■ **TEXT EXCERPT**:
◇ ◇ ◇ ◇
Chinese Notes

Dictionary Design

This page describes the design of the dictionary. Readers interested in lexicography, contributing to the dictionary, or dictionary users wanting a deeper knowledge of the dictionary may find this page useful. See the Style Guide for details on writing dictionary entries.

The current Chinese Notes project is in its third life at present:

  1. The initial project was a basic dictionary written in PHP beginning in about 2006. A collection of newpaper articles was informally collected. They was not organized formally as a corpus but just as a collection of web pages. PHP software was written to serve the web pages.
  2. Splitting off the NTI Reader project to ntireader.org to separate out Buddhist content. In the process the project was open-sourced, the Buddhist corpus was expanded, Python software was developed to process the corpus, and methodology was added for word sense disambiguation based on word sense frequency in the tagged part of the corpus.
  3. The Chinese Notes project is being open sourced, the site overhauled, the corpus is being structured and expanded, Go software for processing the corpus is being added, and the writing of the dictionary entries is being formalized. This proces is just getting started.

Type and Purpose of the Dictionary

The dictionary is a Chinese to English dictionary, including both literary Chinese and modern Chinese. The modern Chinese part could be considered a learners' dictionary with a focus on literary (aka classical) Chinese. The dictionary describes how words are used in the corpus of texts listed in the Texts menu, the companion site NTI Reader site, and other texts. The main purposes of the dictionary are

User Profiles and Assumed Skills

Anybody can use the dictionary without restriction but there are certain features designed for particular users and certain skills required to make full use of it.

Non-native speaking users in the process of learning Chinese will be able to make best use of the dictionary. Features of the dictionary, such as the lookup feature that breaks a text string into words will help these users. That will indentify the individual words as well as save time for repeated lookup. The notes explaining points on word function will also help these users.

Users studying literary Chinese will benefit from the inclusion of many literary Chinese word senses. The references to literary Chinese sources will help these users.

Native speakers wanting to translate Chinese into English may benefit from the dictionary although it was not give very much guidance on optimal English word choice.
◇ ◇ ◇ ◇
■ **WHAT THIS TASK INVOLVES**: List every programming language that the page on dictionary design names in connection with software or the initial dictionary.

■ **RECORD EXCERPTS**:
◇ ◇ ◇ ◇
Simulation summary

Ca3CdO4 (Pmmn) (temperature: 300) was studied in PBEsol, where its largest principal value of the PBEsol BTE lattice thermal conductivity tensor at 300 K equals 21.65 W/m·K, its average lattice thermal conductivity of the isotopically pure crystal at 300 K (BTE, PBEsol) equals 13.00 W/m·K, its relative contribution of four-phonon processes to the scattering of heat-carrying modes at 300 K, from the Boltzmann transport equation with the PBEsol functional equals 7.4 %, its MFP above which phonons contribute half of κ_L at 300 K from the Boltzmann transport equation with PBEsol equals 116.3 nm, its phonon thermal conductivity in the a direction at 300 K from the BTE with PBEsol force constants equals 21.65 W/m·K and its PBEsol phonon thermal conductivity in the b direction at 300 K from Boltzmann transport theory equals 9.01 W/m·K.
Within PBEsol, Hf2InN (P63/mmc) (temperature: 300) (remark: without scattering by electrons; metallic, and in good metals electrons carry most of the heat; the lattice part leaves out scattering by electrons, so may be too high) is found to have a largest principal value of the PBEsol BTE lattice thermal conductivity tensor at 300 K of 25.07 W/m·K, an average lattice thermal conductivity of the isotopically pure crystal at 300 K (BTE, PBEsol) of 21.55 W/m·K, a phonon thermal conductivity in the a direction at 300 K from the BTE with PBEsol force constants of 25.07 W/m·K, a PBEsol phonon thermal conductivity in the b direction at 300 K from Boltzmann transport theory of 25.07 W/m·K and a c-axis lattice thermal conductivity at 300 K (BTE, PBEsol) of 10.97 W/m·K.
Ag₂HgSiTe₄ (I4̄) (temperature: 300) was studied in PBEsol, where its largest principal value of the PBEsol BTE lattice thermal conductivity tensor at 300 K equals 0.76 W/m·K, its average lattice thermal conductivity of the isotopically pure crystal at 300 K (BTE, PBEsol) equals 0.75 W/m·K, its relative contribution of four-phonon processes to the scattering of heat-carrying modes at 300 K, from the Boltzmann transport equation with the PBEsol functional equals 29.6 %, its MFP above which phonons contribute half of κ_L at 300 K from the Boltzmann transport equation with PBEsol equals 44.5 nm, its phonon thermal conductivity in the a direction at 300 K from the BTE with PBEsol force constants equals 0.76 W/m·K and its PBEsol phonon thermal conductivity in the b direction at 300 K from Boltzmann transport theory equals 0.76 W/m·K.
Within PBEsol, CaGa₄O₇ (C2/c) (temperature: 300) is found to have a largest principal value of the PBEsol BTE lattice thermal conductivity tensor at 300 K of 7.69 W/m·K, an average lattice thermal conductivity of the isotopically pure crystal at 300 K (BTE, PBEsol) of 5.74 W/m·K, a relative contribution of four-phonon processes to the scattering of heat-carrying modes at 300 K, from the Boltzmann transport equation with the PBEsol functional of 11.0 %, a MFP above which phonons contribute half of κ_L at 300 K from the Boltzmann transport equation with PBEsol of 30.0 nm, a phonon thermal conductivity in the a direction at 300 K from the BTE with PBEsol force constants of 4.84 W/m·K and a PBEsol phonon thermal conductivity in the b direction at 300 K from Boltzmann transport theory of 4.66 W/m·K.
chalcopyrite CuGaTe₂ (I4̄2d) (temperature: 300) was studied in PBEsol, where its largest principal value of the PBEsol BTE lattice thermal conductivity tensor at 300 K equals 12.95 W/m·K, its average lattice thermal conductivity of the isotopically pure crystal at 300 K (BTE, PBEsol) equals 13.22 W/m·K, its relative contribution of four-phonon processes to the scattering of heat-carrying modes at 300 K, from the Boltzmann transport equation with the PBEsol functional equals 17.0 %, its MFP above which phonons contribute half of κ_L at 300 K from the Boltzmann transport equation with PBEsol equals 188.3 nm, its phonon thermal conductivity in the a direction at 300 K from the BTE with PBEsol force constants equals 12.95 W/m·K and its PBEsol phonon thermal conductivity in the b direction at 300 K from Boltzmann transport theory equals 12.95 W/m·K. Measurements on it find a thermal conductivity of 0.064 W/(cm K), or 6.4 W/(m K) (chalcopyrite).
Within PBEsol, Ru2Si3 (Pbcn) (temperature: 300) is found to have a largest principal value of the PBEsol BTE lattice thermal conductivity tensor at 300 K of 4.22 W/m·K, an average lattice thermal conductivity of the isotopically pure crystal at 300 K (BTE, PBEsol) of 3.45 W/m·K, a relative contribution of four-phonon processes to the scattering of heat-carrying modes at 300 K, from the Boltzmann transport equation with the PBEsol functional of 20.4 %, a MFP above which phonons contribute half of κ_L at 300 K from the Boltzmann transport equation with PBEsol of 31.2 nm, a phonon thermal conductivity in the a direction at 300 K from the BTE with PBEsol force constants of 2.80 W/m·K and a PBEsol phonon thermal conductivity in the b direction at 300 K from Boltzmann transport theory of 3.11 W/m·K. When Ru2Si3 (Pbcn) is measured, the thermal conductivity is 4 W/(m K) (300 K, lattice part).
CdBeTe₂ (I4̄2d) (temperature: 300) was studied in PBEsol, where its largest principal value of the PBEsol BTE lattice thermal conductivity tensor at 300 K equals 7.18 W/m·K, its average lattice thermal conductivity of the isotopically pure crystal at 300 K (BTE, PBEsol) equals 6.99 W/m·K, its relative contribution of four-phonon processes to the scattering of heat-carrying modes at 300 K, from the Boltzmann transport equation with the PBEsol functional equals 14.8 %, its MFP above which phonons contribute half of κ_L at 300 K from the Boltzmann transport equation with PBEsol equals 178.5 nm, its phonon thermal conductivity in the a direction at 300 K from the BTE with PBEsol force constants equals 7.18 W/m·K and its PBEsol phonon thermal conductivity in the b direction at 300 K from Boltzmann transport theory equals 7.18 W/m·K.
Within PBEsol, Bi₃GaS₆ (Cmc2₁) (temperature: 300) is found to have a largest principal value of the PBEsol BTE lattice thermal conductivity tensor at 300 K of 1.04 W/m·K, an average lattice thermal conductivity of the isotopically pure crystal at 300 K (BTE, PBEsol) of 0.86 W/m·K, a relative contribution of four-phonon processes to the scattering of heat-carrying modes at 300 K, from the Boltzmann transport equation with the PBEsol functional of 14.2 %, a MFP above which phonons contribute half of κ_L at 300 K from the Boltzmann transport equation with PBEsol of 24.3 nm, a phonon thermal conductivity in the a direction at 300 K from the BTE with PBEsol force constants of 0.88 W/m·K and a PBEsol phonon thermal conductivity in the b direction at 300 K from Boltzmann transport theory of 0.67 W/m·K.
AgInTeSe (I2₁2₁2₁) (temperature: 300) was studied in PBEsol (remark: without scattering by electrons), where its largest principal value of the PBEsol BTE lattice thermal conductivity tensor at 300 K equals 1.39 W/m·K, its average lattice thermal conductivity of the isotopically pure crystal at 300 K (BTE, PBEsol) equals 1.36 W/m·K, its phonon thermal conductivity in the a direction at 300 K from the BTE with PBEsol force constants equals 1.36 W/m·K, its PBEsol phonon thermal conductivity in the b direction at 300 K from Boltzmann transport theory equals 1.39 W/m·K and its c-axis lattice thermal conductivity at 300 K (BTE, PBEsol) equals 1.33 W/m·K.
Na6OTe2 (P-3m1) (temperature: 300, grain: 20) was studied in PBEsol, where its largest principal value of the PBEsol BTE lattice thermal conductivity tensor at 300 K equals 1.11 W/m·K, its average lattice thermal conductivity of the isotopically pure crystal at 300 K (BTE, PBEsol) equals 0.98 W/m·K, its relative contribution of four-phonon processes to the scattering of heat-carrying modes at 300 K, from the Boltzmann transport equation with the PBEsol functional equals 18.7 %, its MFP above which phonons contribute half of κ_L at 300 K from the Boltzmann transport equation with PBEsol equals 6.8 nm, its phonon thermal conductivity in the a direction at 300 K from the BTE with PBEsol force constants equals 0.91 W/m·K and its PBEsol phonon thermal conductivity in the b direction at 300 K from Boltzmann transport theory equals 0.91 W/m·K.
Within PBEsol, 15R-ZnS (temperature: 300) is found to have a largest principal value of the PBEsol BTE lattice thermal conductivity tensor at 300 K of 36.45 W/m·K, an average lattice thermal conductivity of the isotopically pure crystal at 300 K (BTE, PBEsol) of 40.17 W/m·K, a relative contribution of four-phonon processes to the scattering of heat-carrying modes at 300 K, from the Boltzmann transport equation with the PBEsol functional of 27.0 %, a MFP above which phonons contribute half of κ_L at 300 K from the Boltzmann transport equation with PBEsol of 377.7 nm, a phonon thermal conductivity in the a direction at 300 K from the BTE with PBEsol force constants of 35.47 W/m·K and a PBEsol phonon thermal conductivity in the b direction at 300 K from Boltzmann transport theory of 35.47 W/m·K. When ZnS (wurtzite, P63mc) is measured, the thermal conductivity is 27 W/(m K) (in the basal plane).
wurtzite CdS (temperature: 300) was studied in PBEsol, where its largest principal value of the PBEsol BTE lattice thermal conductivity tensor at 300 K equals 13.34 W/m·K, its average lattice thermal conductivity of the isotopically pure crystal at 300 K (BTE, PBEsol) equals 13.10 W/m·K, its relative contribution of four-phonon processes to the scattering of heat-carrying modes at 300 K, from the Boltzmann transport equation with the PBEsol functional equals 38.1 %, its MFP above which phonons contribute half of κ_L at 300 K from the Boltzmann transport equation with PBEsol equals 140.2 nm, its phonon thermal conductivity in the a direction at 300 K from the BTE with PBEsol force constants equals 12.18 W/m·K and its PBEsol phonon thermal conductivity in the b direction at 300 K from Boltzmann transport theory equals 12.18 W/m·K. Experiment gives it a thermal conductivity of 14 W/(m K) (greenockite, in the basal plane).
Sr₃Al₃Ge₂SbO₁₄ (P321) (temperature: 300) was studied in PBEsol, where its largest principal value of the PBEsol BTE lattice thermal conductivity tensor at 300 K equals 2.53 W/m·K, its average lattice thermal conductivity of the isotopically pure crystal at 300 K (BTE, PBEsol) equals 2.03 W/m·K, its relative contribution of four-phonon processes to the scattering of heat-carrying modes at 300 K, from the Boltzmann transport equation with the PBEsol functional equals 16.0 %, its MFP above which phonons contribute half of κ_L at 300 K from the Boltzmann transport equation with PBEsol equals 8.8 nm, its phonon thermal conductivity in the a direction at 300 K from the BTE with PBEsol force constants equals 1.76 W/m·K and its PBEsol phonon thermal conductivity in the b direction at 300 K from Boltzmann transport theory equals 1.76 W/m·K.

crystal & space group & functional & result & observed \\
\hline
AuGa4AlSb6 & P3m1 & DFT-r2SCAN & volumetric mass density 5.895 g cm⁻³; mean nearest-neighbour distance 2.654 Å; unit-cell edge length a 4.326 Å; lattice constant c 21.44 Å; mean distance d_avg of the 4 nearest atoms from the Au site 2.681 Å & - \\
double perovskite caesium silver antimony bromide & Fm-3m & DFT-HSE06 & volumetric mass density 4.473 g cm⁻³; mean nearest-neighbour distance 3.044 Å; unit-cell edge length a 11.31 Å; mean distance d_avg of the 6 nearest atoms from the Sb site 2.798 Å & a = 11.158 Å (single crystal, single-crystal X-ray diffraction) \\
Nb3W2V intermetallic & P4/mmm & DFT-r2SCAN & volumetric mass density 11.71 g cm⁻³; mean nearest-neighbour distance 2.771 Å; unit-cell edge length a 3.208 Å; lattice constant c 9.607 Å; average first-shell bond length around the Nb site 2.918 Å & - \\
PbCu2SiSe2Te2 & C2 & DFT-HSE06 & volumetric mass density 6.085 g cm⁻³; mean nearest-neighbour distance 2.493 Å; unit-cell edge length a 9.512 Å; lattice constant c 6.376 Å; β (conventional cell) 128.7 deg; mean distance d_avg of the 12 nearest atoms from the Pb site 3.617 Å & - \\
Ta3Mo intermetallic & P2/m & DFT-r2SCAN & volumetric mass density 15.28 g cm⁻³; mean nearest-neighbour distance 2.784 Å; unit-cell edge length a 2.874 Å; cell parameter along the b axis 4.576 Å; lattice constant c 5.373 Å; β (conventional cell) 100.8 deg & - \\
NbRuCu intermetallic & I4mm & DFT-r2SCAN & volumetric mass density 9.806 g cm⁻³; mean nearest-neighbour distance 2.667 Å; unit-cell edge length a 3.246 Å; lattice constant c 8.278 Å; mean distance d_avg of the 10 nearest atoms from the Nb site 2.693 Å & - \\
hafnium zirconium carbide HfZr3C & Pm-3m & DFT-r2SCAN & volumetric mass density 7.845 g cm⁻³; mean nearest-neighbour distance 2.498 Å; unit-cell edge length a 4.614 Å; mean distance d_avg of the 6 nearest atoms from the C site 2.307 Å & - \\
La2Mn3CoGe4 & C222 & DFT-r2SCAN & volumetric mass density 6.808 g cm⁻³; mean nearest-neighbour distance 2.653 Å; unit-cell edge length a 5.942 Å; cell parameter along the b axis 10.94 Å; lattice constant c 5.942 Å; average distance between Mn and its 4 nearest neighbours 2.552 Å & - \\
potassium magnesium hafnium telluride K2MgHfTe4 & I-42m & DFT-HSE06 & volumetric mass density 4.650 g cm⁻³; mean nearest-neighbour distance 2.980 Å; unit-cell edge length a 8.819 Å; lattice constant c 7.268 Å; mean distance d_avg of the 4 nearest atoms from the Hf site 2.746 Å & - \\
NbMo intermetallic & Amm2 & DFT-r2SCAN & volumetric mass density 9.417 g cm⁻³; mean nearest-neighbour distance 2.773 Å; unit-cell edge length a 4.542 Å; cell parameter along the b axis 6.446 Å; lattice constant c 9.101 Å; mean distance d_avg of the 14 nearest atoms from the Nb site 2.973 Å & - \\
ordered Ba0.5Sr0.5Te & R3m & DFT-r2SCAN & volumetric mass density 4.873 g cm⁻³; mean nearest-neighbour distance 3.404 Å; unit-cell edge length a 4.766 Å; lattice constant c 24.95 Å; minimum distance from Sr to any other atom 3.360 Å & - \\
Zr2CuAl2 intermetallic & P4/mbm & DFT-r2SCAN & volumetric mass density 5.513 g cm⁻³; mean nearest-neighbour distance 2.608 Å; unit-cell edge length a 6.435 Å; lattice constant c 4.363 Å; mean distance d_avg of the 4 nearest atoms from the Cu site 2.479 Å & - \\
lithium vanadium telluride Li3VTe4 & P-43m & DFT-r2SCAN & volumetric mass density 3.391 g cm⁻³; mean nearest-neighbour distance 2.605 Å; unit-cell edge length a 6.582 Å; mean distance d_avg of the 4 nearest atoms from the Li site 2.756 Å & - \\
Ti4AsInN2 & P-6m2 & DFT-r2SCAN & volumetric mass density 6.231 g cm⁻³; mean nearest-neighbour distance 2.276 Å; unit-cell edge length a 3.141 Å; lattice constant c 12.76 Å; mean distance d_avg of the 12 nearest atoms from the As site 2.861 Å & - \\
strontium platinum phosphide Sr2PtP & Amm2 & DFT-r2SCAN & volumetric mass density 6.318 g cm⁻³; mean nearest-neighbour distance 2.741 Å; unit-cell edge length a 4.412 Å; cell parameter along the b axis 4.574 Å; lattice constant c 10.45 Å; mean distance d_avg of the 13 nearest atoms from the Sr site 3.507 Å & - \\
tantalum niobium carbide TaNb2C3 & P-6m2 & DFT-PBEsol & volumetric mass density 9.835 g cm⁻³; mean nearest-neighbour distance 2.255 Å; unit-cell edge length a 3.027 Å; lattice constant c 17.14 Å; mean distance d_avg of the 6 nearest atoms from the Nb site 2.259 Å & - \\
barium lanthanum tantalum oxide Ba2LaTaO6 & R-3 & DFT-r2SCAN & volumetric mass density 7.078 g cm⁻³; mean nearest-neighbour distance 2.184 Å; unit-cell edge length a 6.156 Å; lattice constant c 14.81 Å; mean distance d_avg of the 6 nearest atoms from the Ta site 2.002 Å & - \\
MnCo2Pb3 intermetallic & Cmmm & DFT-r2SCAN & volumetric mass density 10.53 g cm⁻³; mean nearest-neighbour distance 2.788 Å; unit-cell edge length a 5.548 Å; cell parameter along the b axis 9.519 Å; lattice constant c 4.747 Å; mean distance d_avg of the 6 nearest atoms from the Pb site 2.826 Å & - \\
sodium silver iodide Na2AgI3 & Immm & DFT-r2SCAN & volumetric mass density 4.644 g cm⁻³; mean nearest-neighbour distance 3.128 Å; unit-cell edge length a 4.479 Å; cell parameter along the b axis 6.357 Å; lattice constant c 13.43 Å; mean distance d_avg of the 6 nearest atoms from the I site 3.171 Å & - \\
Fe2CoNi3 intermetallic & P2/m & DFT-r2SCAN & volumetric mass density 8.714 g cm⁻³; mean nearest-neighbour distance 2.473 Å; unit-cell edge length a 4.333 Å; cell parameter along the b axis 2.489 Å; lattice constant c 6.126 Å; β (conventional cell) 90.07 deg & - \\
In2Ga2AsP3 & C2 & DFT-HSE06 & volumetric mass density 4.740 g cm⁻³; mean nearest-neighbour distance 2.430 Å; unit-cell edge length a 12.75 Å; cell parameter along the b axis 5.744 Å; lattice constant c 5.745 Å; β (conventional cell) 116.6 deg & - \\
TiCu2Sn intermetallic & I4/mmm & DFT-PBEsol & volumetric mass density 8.139 g cm⁻³; mean nearest-neighbour distance 2.722 Å; unit-cell edge length a 4.071 Å; lattice constant c 7.229 Å; mean distance d_avg of the 12 nearest atoms from the Cu site 2.774 Å & - \\
TaNbV2Al2 intermetallic & Imm2 & DFT-r2SCAN & volumetric mass density 7.688 g cm⁻³; mean nearest-neighbour distance 2.652 Å; average distance between Ta and its 16 nearest neighbours 3.014 Å; average distance between Nb and its 16 nearest neighbours 3.014 Å & - \\
ScZr3Al2 intermetallic & P-4m2 & DFT-r2SCAN & volumetric mass density 4.807 g cm⁻³; mean nearest-neighbour distance 2.884 Å; unit-cell edge length a 4.093 Å; lattice constant c 7.685 Å; mean distance d_avg of the 9 nearest atoms from the Al site 2.941 Å & - \\
platinum & Cmcm & DFT-PBEsol & volumetric mass density 21.41 g cm⁻³; mean nearest-neighbour distance 2.718 Å; unit-cell edge length a 2.718 Å; cell parameter along the b axis 4.728 Å; lattice constant c 4.710 Å; minimum distance from Pt to any other atom 2.718 Å & Pt (Fm-3m): density 21.4 g/cm³ (at STP) \\
magnesium zirconium oxide Mg2ZrO4 & C2/m & DFT-HSE06 & volumetric mass density 3.763 g cm⁻³; mean nearest-neighbour distance 1.982 Å; unit-cell edge length a 10.95 Å; cell parameter along the b axis 3.328 Å; lattice constant c 5.141 Å; β (conventional cell) 106.2 deg & - \\
potassium lithium cadmium telluride KLiCdTe2 & I-4m2 & DFT-PBEsol & volumetric mass density 4.550 g cm⁻³; mean nearest-neighbour distance 3.021 Å; unit-cell edge length a 4.495 Å; lattice constant c 14.94 Å; mean distance d_avg of the 4 nearest atoms from the Cd site 2.837 Å & - \\
Pt3STe3Se2 & R3 & r²SCAN+D3(BJ) & volumetric mass density 9.698 g cm⁻³; mean nearest-neighbour distance 2.559 Å; unit-cell edge length a 6.710 Å; lattice constant c 15.26 Å; average distance between Se and its 3 nearest neighbours 2.585 Å; average distance between Te and its 3 nearest neighbours 2.637 Å & - \\
Ba2Ca2SbTe2Cl & I4/mmm & DFT-HSE06 & volumetric mass density 4.203 g cm⁻³; mean nearest-neighbour distance 3.230 Å; unit-cell edge length a 6.592 Å; lattice constant c 13.95 Å; average distance between Ba and its 6 nearest neighbours 3.360 Å; average distance between Ca and its 6 nearest neighbours 3.375 Å & - \\
Zr4S7Te & R3m & DFT-r2SCAN & volumetric mass density 3.981 g cm⁻³; mean nearest-neighbour distance 2.595 Å; unit-cell edge length a 7.571 Å; lattice constant c 18.07 Å; mean distance d_avg of the 6 nearest atoms from the Zr site 2.616 Å & - \\
Ca4AuGa intermetallic & P4/mmm & DFT-r2SCAN & volumetric mass density 3.948 g cm⁻³; mean nearest-neighbour distance 3.126 Å; unit-cell edge length a 3.658 Å; lattice constant c 13.42 Å; average first-shell bond length around the Ca site 3.313 Å & - \\
BaMg4Ga2Sn & P4/mmm & DFT-r2SCAN & volumetric mass density 3.974 g cm⁻³; mean nearest-neighbour distance 2.870 Å; unit-cell edge length a 4.736 Å; lattice constant c 9.179 Å; mean distance d_avg of the 8 nearest atoms from the Sn site 2.931 Å & - \\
◇ ◇ ◇ ◇
■ **OUTPUT FOR THIS EXERCISE**:
- PHP
- Python
- Go